**Task objective:**
Each line below from the one containing "DFT results" through the one containing "We ran LDA on" is to be given again exactly, and no line outside that span.

**Input material:**
PBE+D3(BJ) gives K<sub>4</sub>HBr<sub>3</sub> in P4/mmm, No. 123 a calculated band gap of 3.30 eV.
HSEsol predicts that Zr11VO24 in Pmm2 (+2% biaxial strain in the (001) plane) has a calculated band gap of 2.82 eV.
HSE06 hybrid DFT gives CdI2-type SnSe<sub>2</sub> a calculated band gap of 0.93 eV. Measurements on it find a band gap of 1.03 eV (n-type).
HSE06@PBE gives GeSi2O6 in C2 (+2% biaxial strain in the (001) plane, other dimensions held) a calculated band gap of 6.40 eV.
GGA-PBE predicts that ordered CdSe<sub>0.25</sub>Te<sub>0.75</sub> in R3m, No. 160 has a calculated band gap of 0.26 eV.
r2SCAN+rVV10 predicts that ordered Cd<sub>0.5</sub>Zn<sub>0.5</sub>S in Ima2, No. 46 (-4.5% biaxial strain in the (100) plane, other dimensions held) has a calculated band gap of 2.06 eV.
GGA-PBE gives Mn<sub>3</sub>PtZn<sub>4</sub> in Cmmm, No. 65 (spins alternating (100) planes) a calculated band gap of 0.00 eV.
HSE06@PBE gives Ca6SiGeO2 in Imm2 (+2.4% uniaxial strain along [100]) a calculated band gap of 0.73 eV. In the lab, unstrained Ca6SiGeO2 (alloy, Pnma) shows a band gap of 0.84 eV (diffuse reflectance).
HSE06@PBE gives YInN<sub>2</sub> in P-3m1, No. 164 a calculated band gap of 1.91 eV.
r2SCAN meta-GGA predicts that Ni5CuAl6 in Cmmm has a calculated band gap of 0.00 eV.
PBE0 predicts that LiAgSe in P4/nmm, No. 129 (+2% biaxial strain in the (001) plane) has a calculated band gap of 1.83 eV.
GW (G0W0 from PBEsol) gives wurtzite AlAs in P63mc a calculated band gap of 2.37 eV. Experiment gives AlAs (zincblende, F-43m) a band gap of 2.15 eV (300 K, indirect).
HSE06 hybrid DFT predicts that SrTiO3 in P63/mmc (+1% uniaxial strain along [1-100]) has a calculated band gap of 3.34 eV. When unstrained SrTiO3 (Pm-3m) is measured, the band gap is 3.2 eV (298 K).
revPBE predicts that CoNiSi4 in R-3m (+1% biaxial strain in the (10-10) plane, other dimensions held) has a calculated band gap of 0.00 eV.
GW (G0W0 from PBE) predicts that ordered GaP<sub>0.5</sub>As<sub>0.5</sub> in Cm, No. 8 has a calculated band gap of 1.89 eV. When GaP0.5As0.5 (alloy, F-43m) is measured, the band gap is 2.05 eV.
GLLB-SC gives Sc2Ge2Te5 in P-3m1 a calculated band gap of 1.16 eV.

Simulation summary

PBEsol predicts that HfZrGeSe6 (P3m1) has a calculated band gap E<sub>g</sub> of 0.0 eV.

Calculated properties

crystal & symmetry & method & result \\
\hline
RaGeO3 & R-3m & r2SCAN & shear modulus 73 GPa; Young's modulus 182 GPa \\
Cs3ZnCl5 & I4/mcm & r2SCAN & bulk modulus 14 GPa \\
Ba2Rh2In & C2/c & r2SCAN & density 7.34 g/cm³; energy above competing phases -17 meV/atom; cohesive energy 3.89 eV/atom; states at Fermi level 0.49 per eV per atom \\
Tl3TaSe4 & I-43m & r2SCAN & volume 31.7 Å³ per atom \\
DFT results

compound; symmetry; theory; remark; result
Ti2MnPt2CuAl2; P-4m2; PBEsol; -; V/N 13.8 Å³/atom
Pb4CdSeTe4; I4/mmm; PBEsol; doubtful; hole effective mass m_h* harmonically averaged over directions 0.138 m_e
uranium palladium carbide (U2PdC2); I4/mmm; HSE06; doubtful; V/N 16.4 Å³/atom
titanium selenide (TiSe5); Cmcm; r2SCAN+rVV10; -; V/N 24.4 Å³/atom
Simulation summary

We ran PBE0@PBE on CdPbS₂O₆ (Pm) and found that its computed E_gap is 4.6 eV.
We ran PBE on orthorhombic zinc silicon nitride (-1.5% uniaxial strain along [100]) and found that its computed E_gap is 3.6 eV.
When Ti₂ZrHfO₈ (P2) is calculated with r²SCAN0, the computed E_gap is 5.5 eV.
We ran HSE06@PBE on MoZrO₅ (I4mm) (at 4 GPa) and found that its computed E_gap is 2.7 eV.
When In2GaAlSb4 (Pmm2) is calculated with r²SCAN0, the computed E_gap is 1.4 eV.
We ran LDA on In₄O₄SeS (P-6m2) (+0.5% biaxial strain in the (0001) plane) and found that its computed E_gap is 0.0 eV.
We ran HSE06@PBE on SnPbAg₂Se₄ (I-4) (+2.25% shear strain between [110] and [001]) and found that its computed E_gap is 1.1 eV.
We ran HSE06@PBE on zinc-blende AlP (F-43m) and found that its computed E_gap is 2.4 eV. Experimentally, it has a band gap of 2.45 eV (300 K).
When Ga2AlAs3 (P3m1) is calculated with HSE06@PBE, the computed E_gap is 1.3 eV.
We ran HSE06@PBE on AlTaO₄ (aluminum tantalate) (P-4m2) and found that its computed E_gap is 5.0 eV.
We ran vdW-DF-cx on ordered CoGe₀.₂₅Si₀.₇₅ (R3) and found that its computed E_gap is 0.0 eV.
We ran r²SCAN+rVV10 on Bi₂Sn₃ (Pn-3m) (at 2 GPa) and found that its computed E_gap is 0.0 eV.
We ran PBE0@PBE on LiC (Immm) (-0.75% biaxial strain in the (100) plane) and found that its computed E_gap is 5.4 eV.
We ran PBE on ZnPbSe₂ (P6₃mc) and found that its computed E_gap is 0.7 eV.
When Sb3AsSe3 (R3m) is calculated with WC, the computed E_gap is 0.9 eV.
We ran HSE03 on InGaZnO4 (R3m) (+1.5% biaxial strain in the (0001) plane, other dimensions held) and found that its computed E_gap is 2.4 eV. As measured, unstrained InGaZnO4 (R-3m) has a band gap of 3.27 eV (powder, optical gap).
When Sn₅MgO₆ (Cm) (+0.8% uniaxial strain along [010]) is calculated with PBE, the computed E_gap is 1.2 eV.
When HAuO₂ (Pmn2₁) (at 10 GPa) is calculated with PBE, the computed E_gap is 0.0 eV.
When Sn₃GeSi₂N₈ (Pm) is calculated with PBEsol, the computed E_gap is 1.2 eV.
We ran AM05+SOC on CsCl-type SiRu (-1.6% biaxial strain in the (001) plane) and found that its computed E_gap is 0.0 eV. When unstrained SiRu (P213) is measured, the band gap is 0.26 eV (electrical transport).
When WReO6 (P4/mmm) (-0.75% biaxial strain in the (001) plane) is calculated with r2SCAN, the computed E_gap is 0.0 eV.
When ScAlO₃ (scandium aluminate) (R-3c) is calculated with HSEsol, the computed E_gap is 5.7 eV.
When cubic strontium zirconate (Pm-3m) is calculated with PBE, the computed E_gap is 3.3 eV.
When GaInAsSb (P3m1) (+1% biaxial strain in the (0001) plane) is calculated with PBE, the computed E_gap is 0.0 eV.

Computed values

dissociation step *CH$_{3}$NCH → *CH$_{3}$N + *CH on the (110) facet of Mo | RPBE//rev-vdW-DF2 (remark: not checked against measurements) | reaction energy (each species adsorbed separately) -1.05 eV
H abstraction from adsorbed cyclopentadiene by the Ru(0001) surface to form Cp(ads) and H(ads) | r²SCAN+rVV10//rev-vdW-DF2 (remark: not checked against measurements) | reaction energy (each species adsorbed separately) -0.73 eV
reaction IrCp(CO)2* → Ir(cyclo[CCHCHCHCH])(CO)2* + H* on Ir(211) | optB88-vdW//rev-vdW-DF2 (remark: this method puts whole depositions too far uphill; a pose with a barely broken bond is lower) | reaction energy (each species adsorbed separately) -0.65 eV
surface reaction Al(CH3CH(CH2)CH3)3(ads) + RhCl(PF3)2(ads) → Al(CH3CH(CH2)CH3)3Cl(ads) + Rh(PF3)2(ads) on Al/Rh-terminated RhAl(110) | optB88-vdW//rev-vdW-DF2 (remark: this method puts whole depositions too far uphill) | reaction energy (each species adsorbed separately) -0.61 eV
cyclo[CH$_{2}$CH$_{2}$CH$_{2}$CH$_{2}$CH$_{2}$CH$_{2}$]* → cyclo[CH$_{2}$CH$_{2}$CH$_{2}$CH$_{2}$CH$_{2}$CH]* + H* on Cu(111) | RPBE//rev-vdW-DF2 (remark: not checked against measurements) | reaction energy (each species adsorbed separately) 1.33 eV
hydroxylated m-HfO$_{2}$($\bar{1}$11) (2.3 terminal OH nm⁻², 2.3 bridging OH nm⁻²), reaction O-H* + O-Hf(MeCp)2(OMe)* → (O)2Hf(MeCp)2* + MeOH (later ligand exchange; following O-H* + Hf(MeCp)2Me(OMe) → O-Hf(MeCp)2(OMe)* + CH4; the grafted Hf is bonded to one O of the surface), lateral cell area of 1.31 nm² | HSE06-D3(BJ)//r²SCAN+rVV10 (remark: not checked against measurements; other bonds change too) | reaction energy (to the separated products) 1.91 eV | reaction energy (to the adsorbed products, before desorption) 1.34 eV | desorption energy of the gaseous product 0.57 eV
amorphous SiO$_{2}$ film surface with an areal OH density of 4.1/nm², reaction C2H3O2* + H2O → AcOH + OH* at a full inhibitor layer of acetic acid (bound by AcOH + OH* → C2H3O2* + H2O; 3.4 per nm²), slab cell with a surface area of 1.45 nm² | HSE06-D3(BJ)//r²SCAN+rVV10 (remark: r2SCAN+rVV10 missed its lab check on layers' densities and losses; one patch of a glass that a learned potential made; the slab has a lower form) | reaction energy (from the separated reactants to the adsorbed products) -0.50 eV | reaction energy (from the separated reactants to the separated products) 0.15 eV | desorption energy of the gaseous product 0.65 eV
the reaction W(N(CH3)2)2* + H* → W(N(CH3)2)* + HN(CH3)2* on W(110) | optB88-vdW//rev-vdW-DF2 (remark: this method puts whole depositions too far uphill) | reaction energy (each species adsorbed separately) 1.58 eV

Computed values

At the r2SCAN with HSE06 band edges level, the point defect Nᵢ in Ca₄SiN₄ (space group No. 14) (in the growth environment that most promotes this defect) shows a midgap formation energy of 1.66 eV.

At the r2SCAN with HSE06 band edges level, the point defect B_{C} in 15R-SiC (space group No. 160) (lattice site 3a (0 0 0.05), growth environment most favourable for its incorporation) (remark: further charges may be stable) shows a midgap formation energy of 1.47 eV.

According to r2SCAN+rVV10 with HSE06 band edges, the point defect C_{As} in Sr₃Si₂As₄ (space group No. 15) (at (0.25, 0.2, 0.28), Wyckoff 8f, defect E_form minimized over allowed chemical potentials) (remark: further charges may be stable) has a midgap formation energy of 2.95 eV.

According to r2SCAN+rVV10 with HSE06 band edges, the point defect N_{S} in B1 PbS (in the growth environment that most promotes this defect) has a midgap formation energy of 2.85 eV.

At the r2SCAN with HSE06 band edges level, the point defect Naᵢ in Na₃AsS₃ (space group No. 198) (in the growth environment that most promotes this defect) (remark: further charges may be stable) shows a midgap formation energy of 1.52 eV.

At the r2SCAN with HSE06 band edges level, interstitial O in Li5ReO6 (space group C2/m) (in the growth that favours it most) shows a midgap formation energy of 2.87 eV.

At the r2SCAN with HSE06 band edges level, the point defect La_{Y} in β-Y(BH₄)₃ (in equilibrium with the competing phases the host would decompose into) (remark: further charges may be stable) shows a midgap formation energy of 0.68 eV.

At the r2SCAN with HSE06 band edges level, Ga vacancy in MgGa2SiAs4 (space group I-42m) (in the growth that favours it most) (remark: further charges may be stable) shows a midgap formation energy of 2.41 eV.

**Response area:**
DFT results

compound; symmetry; theory; remark; result
Ti2MnPt2CuAl2; P-4m2; PBEsol; -; V/N 13.8 Å³/atom
Pb4CdSeTe4; I4/mmm; PBEsol; doubtful; hole effective mass m_h* harmonically averaged over directions 0.138 m_e
uranium palladium carbide (U2PdC2); I4/mmm; HSE06; doubtful; V/N 16.4 Å³/atom
titanium selenide (TiSe5); Cmcm; r2SCAN+rVV10; -; V/N 24.4 Å³/atom
Simulation summary

We ran PBE0@PBE on CdPbS₂O₆ (Pm) and found that its computed E_gap is 4.6 eV.
We ran PBE on orthorhombic zinc silicon nitride (-1.5% uniaxial strain along [100]) and found that its computed E_gap is 3.6 eV.
When Ti₂ZrHfO₈ (P2) is calculated with r²SCAN0, the computed E_gap is 5.5 eV.
We ran HSE06@PBE on MoZrO₅ (I4mm) (at 4 GPa) and found that its computed E_gap is 2.7 eV.
When In2GaAlSb4 (Pmm2) is calculated with r²SCAN0, the computed E_gap is 1.4 eV.
We ran LDA on In₄O₄SeS (P-6m2) (+0.5% biaxial strain in the (0001) plane) and found that its computed E_gap is 0.0 eV.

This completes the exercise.